Simplifying matrix expression by centering columns

Question

In an assignment I received, I was asked to show that $$\beta^TX^T(H-\frac{1}{n}J)X\beta=\beta_R^TX_C^TX_C\beta_R$$ Where $H=X(X^TX)^{-1}X^T$, $J$ is an $n\times n$ matrix of ones, $X=[1, X_R]$ for a vector of ones, and $X_C$ is $X_R$ with centered columns, which I take to mean that $X_C=(I-\frac{1}{n}J)X_R$, and finally, $\beta=[\beta_0,\beta_R]$ for a vector $\beta_R$.
In my attempt to show this, I've gotten this, so far: $$\beta^TX^T(H-\frac{1}{n}J)X\beta=\beta^TX^THX\beta-\frac{1}{n}\beta^TX^TJX\beta=\beta^TX^TX\beta-\frac{1}{n}\beta^TX^TJX\beta=\beta^TX^T(I-\frac{1}{n}J)X\beta$$
And furthermore, I have shown $X_C^TX_C=X_R^T(I-\frac{1}{n}J)^2X_R=X_R^T(I-\frac{1}{n}J)X_R$. But that would mean, for the equivalence that I set out to prove to hold, that $X\beta=X_R\beta_R$. How can this be true, given the definitions of $X_R$ and $\beta_R$ given at the start?

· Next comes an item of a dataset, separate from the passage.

| Formula | Space group | Case | Theory | Result |
|---|---|---|---|---|
| Hf2ZrS3Se3 | P3m1 | neutral Zr-on-Hf antisite (site 1 of 2), 36-atom cell, from the pure elements | PBE+D3(BJ) | formation energy E_f 0.04 eV |
| Li2SbNbO6 (11-20) surface | R-3, no. 148 | d_slab = 5.1 Å | DFT-PBEsol | E_surf 0.97 J m⁻² |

Since this would imply that $\beta_0=0$, which isn't part of the assumptions.

Answer 1

$\beta^TX^T(I-J/n)X\beta=(\beta_01^T+\beta_R^TX_R^T)(I-J/n)(\beta_01+X_R\beta_R)=\\ \beta_R^TX_R^T(I-J/n)X_R\beta_R+\beta_R^TX^T(I-J/n)\beta_01+\beta_01^T(I-J/n)\beta_01+\beta_01^T(I-J/n)X_R\beta_R$.
What can we say about $(I-J/n)1$ (and, consequently, $1^T(I-J/n)$?

Answer 2

Denote the Centering Matrix by $\,N=\big(I-\tfrac{1}{n}J\big)\,$ which is an orthoprojector, i.e. $\,N^TN=N^2=N.$

For ease of typing, give each variable a distinct Latin name, rather than using subscripts and/or Greek letters. $$\eqalign{ R &= X_R,\quad &X &= \big[\,{\tt\large 1}\,|\,R\,\big],\quad &C &= X_C = NR,\quad &Z &= NX = \big[\,0\,|\,C\,\big] \\ r &= \beta_R,\quad &b &= \pmatrix{\beta_0\\r},\quad &H &= X(X^TX)^{-1}X^T \\ }$$ Note that the Hat matrix acts a left identity, i.e. $\;HX = X$.

Now expand the matrix on the LHS. $$\eqalign{ X^T\left(H-\tfrac{J}{n}\right)X &= X^TX -X^T\left(\tfrac{J}{n}\right)X \\ &= X^T\left(I-\tfrac{J}{n}\right)X \\ &= X^T(N^TN)X \\ &= Z^TZ \\ }$$ The scalar of interest is $\;b^TZ^TZb$
Expanding $(Zb)$ yields $$\eqalign{ Zb \;=\; \pmatrix{0&C}\pmatrix{\beta_0\\r} \;=\; Cr \\ }$$ which is in the desired form.